Please say whether each statement agrees with the warrant assumption agreement below, answering yes or no and quoting the words of the agreement that decide it: (a) The Existing Warrant Agreement is dated November 17, 2020. (b) The Company has issued Working Capital Warrants under the Existing Warrant Agreement. (c) Holdco wishes to accept the assignment of the Company's interest in the Existing Warrant Agreement.

→ SUPPLIED PASSAGE:
........

Warrant Assumption Agreement, dated as of May 19, 2022, by and among OTR, Holdco and Continental Stock Transfer & Trust Company
Exhibit 4.1
EXECUTION VERSION
ASSIGNMENT, ASSUMPTION AND AMENDMENT AGREEMENT
THIS ASSIGNMENT, ASSUMPTION AND AMENDMENT AGREEMENT (this “Agreement”), dated May 19, 2022, is made by and among OTR Acquisition Corp., a Delaware corporation (the “Company”), Comera Life Sciences Holdings, Inc., a Delaware corporation (“Holdco”), and Continental Stock Transfer & Trust Company, a New York corporation, as warrant agent (in such capacity, the “Warrant Agent”) and amends the Warrant Agreement (the “Existing Warrant Agreement”), dated November 17, 2020, by and between the Company and the Warrant Agent. Capitalized terms used but not defined herein shall have the meaning ascribed to such terms in the Existing Warrant Agreement.
WHEREAS, pursuant to the Existing Warrant Agreement, the Company has issued (i) 5,223,675 Public Warrants, (ii) 5,817,757 Private Placement Warrants and (iii) zero (0) Working Capital Warrants;
WHEREAS, all of the Warrants are governed by the Existing Warrant Agreement;
WHEREAS, on January 31, 2022, the Company, Holdco, CLS Sub Merger 1 Corp. (“Merger Sub 1”), CLS Sub Merger 2 Corp. (“Merger Sub 2”) and Comera Life Sciences Inc. (“Comera”) entered into that certain Business Combination Agreement (as amended, modified or supplemented from time to time, the “Business Combination Agreement”);
WHEREAS, pursuant to the Business Combination Agreement, (i) Merger Sub 1 will merge with and into Comera (the “Comera Merger”), with Comera surviving the Comera Merger as a direct wholly owned subsidiary of Holdco, and (ii) immediately following the Company Merger, Merger Sub 2 will merge with and into the Company (the “Company Merger” and, together with the Comera Merger, the “Mergers”), with the Company surviving the Company Merger as a direct wholly owned subsidiary of Holdco, and as a result of the Mergers, the holders of shares of common stock of Comera and the Company will become holders of common stock of Holdco (the “Holdco Common Stock”);
WHEREAS, upon consummation of the Mergers, as provided in Section 4.4 of the Existing Warrant Agreement, the Warrants will no longer be exercisable for shares of common stock of the Company but instead will be exercisable (subject to the terms of the Existing Warrant Agreement as amended hereby) for shares of Holdco Common Stock;
WHEREAS, in connection with the Mergers, the Company desires to assign all of its right, title and interest in the Existing Warrant Agreement to Holdco and Holdco wishes to accept such assignment; and
WHEREAS, Section 9.8 of the Existing Warrant Agreement provides that the Company and the Warrant Agent may amend the Existing Warrant Agreement without the consent of any Registered Holders (i) to provide for the delivery of Alternative Issuance pursuant to Section 4.4 of the Existing Warrant Agreement in connection with the Mergers and the transactions contemplated by the Business Combination Agreement or (ii) as the parties may deem necessary or desirable and that the parties deem shall not adversely affect the rights of the Registered Holders under the Existing Warrant Agreement.

........

→ DATA SECTION:
Relaxed structures from a DFT study of these cases:
- a regular Si-Si bond with added 2 H near the interface of SiO2 on Si(001)
- a regular Si-Si bond near the interface of SiO2 on Si(001)

They can include metastable forms and reference structures, such as a clean host or a free molecule. Learned potentials proposed many of the starting structures, and made any amorphous part.

A periodic cell (H8O86Si166, charge +2), relaxed in r2SCAN:
260
Lattice="12.1738 0 0 0 12.1738 0 -0.3008 0.1299 29.8115" pbc="T T T"
H 8.701 6.79 0.1
Si 9.329 11.255 0.101
O 3.8 1.403 0.184
O 5.932 6.06 0.202
Si 2.559 8.99 0.413
O 10.331 10.021 0.4
Si 2.256 0.926 0.525
Si 11.855 7.714 0.564
Si 7.071 10.605 0.599
Si 5.273 1.927 0.689
Si 11.897 3.885 0.701
Si 4.399 5.518 0.708
Si 9.56 3.228 0.872
O 9.902 0.233 1.065
Si 7.223 6.558 1.072
Si 2.333 10.999 1.682
Si 10.898 9.42 1.849
Si 6.09 0.096 1.931
Si 1.099 2.419 1.941
Si 12.07 5.866 1.918
Si 3.5 7.347 1.856
Si 7.161 8.685 1.981
Si 4.788 3.702 2.104
Si 8.398 4.846 2.107
Si 9.663 1.363 2.239
Si 0.497 10.412 3.128
Si 4.163 11.567 3.162
Si 2.882 3.121 3.334
Si 1.717 6.647 3.253
Si 5.296 7.996 3.285
Si 9.062 9.083 3.325
Si 7.792 0.68 3.438
Si 10.245 5.557 3.382
Si 11.577 1.779 3.456
Si 6.593 4.24 3.468
Si 1.093 8.555 4.536
Si 3.526 1.212 4.586
Si 10.874 3.675 4.694
Si 2.334 4.918 4.717
Si 5.982 6.165 4.676
Si 4.734 9.814 4.653
Si 8.442 10.954 4.669
Si 12.114 12.095 4.714
Si 7.191 2.445 4.828
Si 9.64 7.334 4.765
Si 1.76 0.593 6.028
Si 5.309 1.819 6.048
Si 4.17 5.524 6.047
Si 11.507 7.97 6.027
Si 2.903 9.15 5.976
Si 6.594 10.359 6.019
Si 9.06 3.071 6.085
Si 0.507 4.304 6.059
Si 7.795 6.729 6.076
Si 10.256 11.551 6.051
Si 9.665 1.225 7.403
Si 1.128 2.446 7.374
Si 4.759 3.673 7.392
Si 8.421 4.896 7.426
Si 12.088 6.134 7.401
Si 3.548 7.352 7.386
Si 7.196 8.554 7.422
Si 10.866 9.752 7.428
Si 2.343 10.957 7.394
Si 5.978 12.181 7.394
Si 7.817 0.635 8.741
Si 2.941 3.071 8.749
Si 11.485 1.852 8.755
Si 6.587 4.27 8.765
Si 10.261 5.519 8.761
Si 1.74 6.722 8.759
Si 5.375 7.934 8.774
Si 9.033 9.141 8.784
Si 0.518 10.385 8.77
Si 4.162 11.559 8.758
Si -0.082 0.048 10.128
Si 3.554 1.239 10.098
Si 7.224 2.455 10.119
Si 10.889 3.689 10.116
Si 2.362 4.894 10.121
Si 5.976 6.091 10.14
Si 9.628 7.302 10.148
Si 1.114 8.543 10.107
Si 4.776 9.757 10.13
Si 8.428 10.995 10.111
Si 1.741 0.655 11.491
Si 5.385 1.84 11.452
Si 9.053 3.101 11.474
Si 0.559 4.273 11.484
Si 4.161 5.491 11.529
Si 7.805 6.676 11.518
Si 11.47 7.922 11.471
Si 2.941 9.131 11.456
Si 6.603 10.392 11.472
Si 10.252 11.621 11.467
Si 9.675 1.295 12.829
Si -0.039 6.099 12.823
Si 7.182 8.546 12.8
Si 10.826 9.763 12.782
Si 2.329 10.957 12.78
Si 5.991 12.22 12.837
Si 1.183 2.48 12.9
Si 4.805 3.634 12.856
Si 8.439 4.863 12.927
Si 3.528 7.343 12.868
Si 8.985 9.193 14.134
Si 0.496 10.322 14.102
Si 4.139 11.546 14.143
Si 7.825 0.745 14.168
Si 11.493 1.898 14.218
Si 10.349 5.511 14.197
Si 5.37 7.975 14.182
Si 3.051 3.007 14.292
Si 6.576 4.223 14.29
Si 1.733 6.694 14.264
Si 8.367 11.065 15.447
Si -0.101 12.153 15.429
Si 5.98 6.161 15.507
Si 9.719 7.4 15.453
Si 3.592 1.099 15.635
Si 10.925 3.71 15.64
Si 2.512 4.887 15.608
Si 1.051 8.546 15.573
Si 4.774 9.78 15.568
Si 7.156 2.391 15.758
Si 7.947 6.583 16.675
Si 10.277 11.443 16.733
Si 1.776 0.105 16.816
Si 2.829 9.356 16.838
Si 6.445 10.924 16.794
Si 8.9 3.548 16.9
Si 0.686 4.325 16.924
Si 11.25 8.471 16.9
Si 5.545 1.049 17
Si 4.308 5.572 17.033
O 8.301 5.057 17.158
O 10.727 9.963 17.273
O 2.321 10.825 17.342
O 0.41 5.795 17.578
H 4.797 4.351 17.743
H 10.029 0.16 17.899
O 7.847 7.611 17.941
O 1.269 0.779 18.211
O 1.033 3.37 18.208
O 3.068 8.43 18.186
O 6.897 10.157 18.193
O 9.265 3.096 18.438
O 11.357 7.853 18.412
Si 4.146 7.305 18.667
Si 11.733 6.35 18.829
Si 7.033 8.674 18.833
Si 1.595 2.111 19.046
O 10.403 5.467 18.997
O 5.538 8.082 18.997
Si 4.619 1.373 19.191
O 3.206 2.212 19.235
Si 9.695 4.15 19.598
O 4.349 12.05 19.809
O 5.629 2.171 20.186
O 0.462 6.331 20.156
O 3.716 6.722 20.153
O 7.842 8.815 20.23
O 8.419 4.649 20.431
O 0.811 1.992 20.462
O 10.773 3.43 20.533
H 2.154 11.016 20.586
O 6.085 5.741 20.795
Si 3.48 11.417 21.043
O 10.61 0.88 21.145
O 8.011 1.484 21.061
H 2.423 8.029 21.1
O 8.739 11.154 21.139
Si 11.561 2.203 21.187
Si 4.721 6.374 21.392
Si 6.565 2.053 21.495
Si 7.284 4.937 21.51
Si 8.144 9.707 21.539
Si 9.122 0.461 21.634
Si 0.582 6.939 21.634
O 4.241 10.132 21.681
O 1.739 8.051 21.778
O 6.746 3.536 22.124
O 11.35 7.62 22.053
O 3.352 0.375 22.205
O 5.082 7.718 22.208
O 4.044 5.263 22.355
O 6.76 9.827 22.358
O 9.236 9.051 22.535
O 5.872 1.105 22.626
O 0.832 5.674 22.623
Si 5.259 9.279 22.578
O 11.812 2.636 22.736
O 7.803 5.851 22.755
Si 4.35 1.158 23.194
O 3.891 2.705 23.207
O 10.001 4.564 23.198
Si 10.412 8.205 23.2
O 9.031 0.569 23.256
Si 3.913 4.253 23.605
Si 11.037 3.508 23.85
Si 8.979 5.639 23.835
O 9.764 7.027 24.116
Si 1.105 5.317 24.155
O 11.337 9.091 24.241
O 4.989 9.437 24.187
O 2.51 4.578 24.348
O 11.286 0.197 24.466
Si 9.852 0.947 24.578
O 4.273 0.463 24.671
O -0.057 4.343 24.731
O 5.083 4.504 24.715
O 10.147 2.522 24.774
O 1.11 6.715 25.004
O 1.718 11.991 24.954
O 4.809 7.048 25.145
O 8.415 5.096 25.247
Si 5.444 8.506 25.423
O 7.079 8.487 25.589
Si 0.245 12.181 25.583
Si 3.116 0.12 25.738
Si 11.168 9.456 25.785
O 9.06 0.441 25.877
Si 4.986 5.621 25.876
O 9.614 9.396 26.141
O -0.203 10.748 26.301
O 0.321 1.33 26.541
Si 1.25 7.348 26.454
O 2.267 8.575 26.509
Si 8.059 9.271 26.603
O 2.92 1.405 26.715
Si 7.78 5.067 26.712
O 11.88 8.132 26.71
O 3.345 11.028 26.719
O 3.736 5.265 26.826
O 6.335 5.781 26.757
O 7.465 10.749 26.818
O 4.851 8.977 26.863
O 7.479 3.572 27.205
Si 8.261 12.123 27.164
Si 3.381 9.517 27.256
Si 1.567 1.924 27.442
O 1.758 3.548 27.597
O 1.423 6.204 27.575
H 11.433 7.931 27.602
O 7.217 1.044 27.706
O 8.825 5.866 27.709
Si 2.509 4.975 27.821
O 8.197 8.44 28.005
Si 7.259 2.506 28.393
O 9.295 11.783 28.36
Si 9.041 7.2 28.579

Relaxed structures: amorphous Al34Hf34Ta32 oxide

A learned potential made each cell by melting and quenching, and DFT then relaxed it at 0 K.

A cell of the glass, with its volume free (Al12Hf12O67Ta10), relaxed in r2SCAN+rVV10:
101
Lattice="10.9904 0 0 0 10.9904 0 0 0 10.9904" pbc="T T T"
O 1.628 3.747 0.087
O 6.561 0.324 0.206
O 8.663 3.321 0.29
O 7.789 6.232 0.323
Hf 0.279 0.25 0.393
O 8.076 9.009 0.442
Ta 9.072 7.494 0.713
O 9.582 0.768 1.138
Ta 5.655 1.962 1.068
O 10.934 9.219 1.061
O 4.107 3.176 1.24
O 4.339 9.226 1.221
Ta 3.33 10.742 1.177
O 1.785 1.281 1.379
Hf 7.954 10.738 1.516
O 5.685 6.892 1.553
Ta 2.119 3.245 1.803
O 6.458 3.804 1.819
Hf 4.919 5.027 1.909
Al 8.163 3.166 1.956
O 7.235 1.605 2.207
O 4.616 0.864 2.372
Al 5.299 8.366 2.354
O 0.622 3.956 2.604
O 9.592 7.551 2.591
Al 0.117 8.503 2.698
O 3.103 4.777 2.784
O 6.602 9.472 2.8
O 1.619 7.714 2.892
O 2.795 10.302 3.147
O 9.078 3.58 3.321
O 8.636 10.657 3.479
O 2.553 2.36 3.699
O 4.324 8.006 3.793
Al 2.658 8.672 3.818
O 0.103 9.748 3.999
O 5.236 5.235 4.162
O 7.926 6.012 4.193
Hf 3.679 0.797 4.275
Hf 10.75 3.486 4.322
O 10.689 1.52 4.532
Ta 7.101 9.893 4.635
Hf 3.413 3.978 4.742
O 4.831 2.429 4.785
O 10.923 6.814 4.856
Ta 9.956 10.873 4.944
Al 6.811 4.933 4.994
O 5.534 10.953 4.981
Ta 9.109 7.122 5.079
O 6.48 8.28 5.314
O 8.88 9.009 5.305
O 1.511 4.078 5.486
O 7.285 3.416 5.605
Hf 4.869 7.036 5.558
O 2.302 8.435 5.571
O 7.956 0.408 5.699
O 3.048 6.003 5.715
Al 1.444 6.868 5.728
Hf 6.401 1.762 5.894
O 2.847 0.034 5.958
O 9.88 4.338 5.961
O 6.277 5.889 6.449
O 3.815 3.772 6.77
O 8.848 6.588 6.834
O 10.356 0.065 6.88
Al 2.364 4.834 7.199
O 0.9 6.068 7.24
O 4.489 8.256 7.209
Ta 2.998 9.634 7.234
Ta 10.463 4.673 7.649
O 5.707 1.882 7.726
Al 7.513 5.882 7.888
O 9.823 2.805 8.21
O 1.179 3.848 8.225
O 1.565 9.006 8.235
O 6.699 4.407 8.54
O 3.477 5.443 8.531
O 3.934 10.576 8.501
Ta 9.994 0.808 8.561
Hf 4.737 3.72 8.608
Al 5.7 8.394 8.597
O 6.466 9.923 8.577
O 9.022 5.084 8.801
O 6.861 7.097 8.96
O 8.208 1.124 9.063
Hf 5.628 0.523 9.287
O 3.367 2.535 9.27
Hf 8.081 3.213 9.477
Al 1.712 2.854 9.582
O 0.517 1.531 9.719
O 10.451 10.307 9.664
Al 3.608 6.445 9.959
O 4.793 7.772 9.98
Hf 0.901 8.48 10.117
O 6.061 2.593 10.193
O 10.28 7.299 10.298
O 2.125 7.075 10.512
Al 6.16 6.693 10.686
O 4.853 5.345 10.756
O 4.263 0.801 10.913
O 2.013 10.063 10.946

........

→ SOLUTION:
(a) Yes: "the Warrant Agreement (the “Existing Warrant Agreement”), dated November 17, 2020"
(b) No: "(iii) zero (0) Working Capital Warrants"
(c) Yes: "Holdco wishes to accept such assignment"